We carry lots of mustards. Many brands and styles, grainy, hot, smooth, sweet, and so on, but I am especially fond of the full line of Edmond Fallot mustards. There are two things I love about the Edmond Fallot mustards. First, while you can make Dijon mustard pretty much anywhere, Edmond Fallot makes an effort to re-establish the cultivation of mustard plants in Burgundy and also uses AOC Burgundian wines in their production. Second, they make a full collect-‘em-all line of flavors. Have you collected all the Fee’s Brothers’ Bitters? That’s cute. Now get on the Edmond Fallot mustards because I’m coming over later and I want a soft pretzel with my cocktail. For now I’ll take a cue from Vivaldi and start you with an Edmond Fallot flavored mustard for each season.
Provencal Mustard for Summer: Ah, Provence, where every season is summer (not true)! This mustard is blended with sweet red bell peppers. Try it in your deviled eggs, or in your egg salad if you find chewing to be a pesky middleman. Add it to the butter you slather on corn or the mayonnaise you slather on a crispy softshell crab. Of course, it’s also the natural condiment for a sardine sandwhich and there’s no denying its love for a good tomato.

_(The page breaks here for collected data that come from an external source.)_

DFT results

According to DFT (LDA), Sn substituting for Sb in SbNbO4 in Pna21 (25% Sn) (remark: doubtful: the moment doesn't fit the electron count, so bands are partly filled on this k-mesh) has a total magnetization of the cell of 0.883 Bohr magnetons and a largest on-site spin moment of 0.333 Bohr magnetons.
At the r2SCAN+rVV10 level, a neutral missing chlorine atom (site 2 of 2) in monoclinic Na3Li3Cl4I2 in #10 (24-atom supercell) shows a total magnetization of the cell of 1 Bohr magnetons and a largest on-site spin moment of 0.022 Bohr magnetons.
At the DFT-PBE level, a sulfur dopant on a nitrogen site in cubic ordered Ga0.25Al0.75N in #215 (substituted fraction x = 1/16) (remark: doubtful) shows a total magnetization of the cell of 0.000 Bohr magnetons and a largest on-site spin moment of 0.000 Bohr magnetons.
According to rVV10, a tellurium dopant on an iodine site (site 1 of 5) in trigonal Pb3BrI5 in #156 (substituted fraction x = 1/20) has a total magnetization of the cell of 0.999 Bohr magnetons and a largest on-site spin moment of 0.299 Bohr magnetons.
At the DFT (LDA) level, a neutral missing germanium atom (site 2 of 2) in monoclinic Ge2SiN4 in #9 (28-atom supercell) shows a total magnetization of the cell of 4 Bohr magnetons and a largest on-site spin moment of 0.760 Bohr magnetons.
According to PBEsol+U, a bismuth dopant on a titanium site (site 2 of 2) in rhombohedral ordered Ba0.5Sr0.5TiO3 in #160 (25% Bi doping) (remark: doubtful) has a total magnetization of the cell of 0.440 Bohr magnetons and a largest on-site spin moment of 0.077 Bohr magnetons.
At the DFT-PBEsol level, a bismuth dopant on a calcium site in NaCl-type calcium selenide (substituted fraction x = 1/16) (remark: doubtful) shows a total magnetization of the cell of 0.148 Bohr magnetons and a largest on-site spin moment of 0.002 Bohr magnetons.
According to DFT-PBE, an iron dopant on a gallium site in gallium nitride (substituted fraction x = 1/24) has a total magnetization of the cell of 5 Bohr magnetons and a largest on-site spin moment of 3.667 Bohr magnetons.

Walnut Mustard for Fall: Truth be told, this is my favorite of Ed’s flavors. It’s a smooth mustard, but the ground walnut gives the illusion of seediness, and oh, how toasty it is! You can taste the buttery-crunchiness of the walnut. Spread this on a toasted ham sandwich with a melty Alpine style cheese or whisk it into your fondue. Mix it with clarified butter to make crostini for sopping up split pea soup, or whisk it into some crème faiche (or even Delice de Bourgogne) to finish a sauce for Swedish meatballs or Beef Stroganoff.

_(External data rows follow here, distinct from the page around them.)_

L21 AlCo<sub>2</sub>V
functional: PBEsol
lowest optical phonon frequency at Γ (imaginary shown as negative): 228.6 cm^-1

Al<sub>9</sub>Mo<sub>2</sub>Ru (P312)
functional: PBEsol
lowest optical phonon frequency at Γ (imaginary shown as negative): 117.1 cm^-1
phonon resistivity ρ<sub>ph</sub> perpendicular to c at T = 300 K: 57.10 μΩ cm
phonon-limited resistivity along the c axis at 300 K: 63.65 μΩ cm
electron-phonon interaction constant lambda: 0.651
electron MFP at 300 K: 4.091 nm

BiNaS<sub>2</sub> (I4<sub>1</sub>/amd)
functional: PBEsol
lowest optical phonon frequency at Γ (imaginary shown as negative): -49.82 cm^-1

AlGeW<sub>4</sub> (I422), keeping the Ta<sub>4</sub>AlGe lattice
functional: PBEsol
lowest optical phonon frequency at Γ (imaginary shown as negative): 76.90 cm^-1

Nb<sub>2</sub>Se (P4/nmm)
functional: r2SCAN+D3(BJ)
lowest optical phonon frequency at Γ (imaginary shown as negative): 53.20 cm^-1

C<sub>2</sub>Cl<sub>4</sub>S<sub>2</sub> (P2<sub>1</sub>/c)
functional: r2SCAN+D3(BJ)
lowest optical phonon frequency at Γ (imaginary shown as negative): 13.23 cm^-1

I<sub>3</sub>SbZn<sub>3</sub> (Pm)
functional: PBEsol
lowest optical phonon frequency at Γ (imaginary shown as negative): 30.59 cm^-1

AgCu<sub>2</sub>Zn<sub>4</sub> (I4/mmm)
functional: PET-OMAD-S (machine-learned potential)
lowest optical phonon frequency at Γ (imaginary shown as negative): 52.18 cm^-1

Pan d’Epices Mustard for Winter: This is the gingerbread spice and honey grain mustard. I know, it sounds like a Christmas stocking afterthought gleaned from a deconstructed and re-gifted second-rate gift basket, but alas, there is nothing gimmicky about it. The heat of the mustard is toned down — but not too sweetened — by the honey and the gingerbread spices (that’s clove, cinnamon, nutmeg, all that stuff) warms it back up just enough. Although it’s a French product, it reminds me of how seriously the Germans take mustard, gingerbread, and Christmas. It loves cured meats, especially the musty and smoky ones, so get some speck and a loaf of dark bread. And, for an honorable mention, if you find yourself making leftover turkey sandwiches this season, pick up some cassis mustard. This is blended with black currant, essentially an Old World cranberry. You can spread the mustard and the cranberry sauce all with the same knife.

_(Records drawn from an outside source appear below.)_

Simulation summary

With optB88-vdW//r2SCAN+rVV10, we obtain for (1,3-cyclohexadiene)(p-cymene)ruthenium adsorbed on a full inhibitor layer of (dimethylamino)trimethylsilane (bound by SiMe3(NMe2) + H* → SiC3H9* + C2H7N; 0.7 per nm²) on methylated amorphous SiO2 as a model for SiOCH, with 2.8 Si–CH3 nm⁻² and 1.4 OH nm⁻² (surface cell area 1.45 nm²) (remark: not checked against measurements; one patch of a glass that a learned potential made; the slab may have a lower form) a ΔE_ads for the molecularly adsorbed state (negative = stable) of -1.12 eV.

Calculated properties

crystal & space group & theory & computed E_g [eV] \\
\hline
Sn4SeTe3 & P2/c & rev-vdW-DF2 & 0.00 \\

Tarragon Mustard for Spring: The color of this alone, so bright green, harkens in spring, but the grassy and barely-licoricey edge of the tarragon with have you packing picnics and shooting Chartreuse in no time. Again, great on a ham sandwich, but this time with some and radish and cucumber slices. Blanch some ramps and throw them in the blender with some of this mustard and pour the mixture over your spring salmon or shad. Use it to bind a vinaigrette or marinade for the brief season of grilled asparagus, and let us not forget to use the tarragon mustard to usher in potato salad season.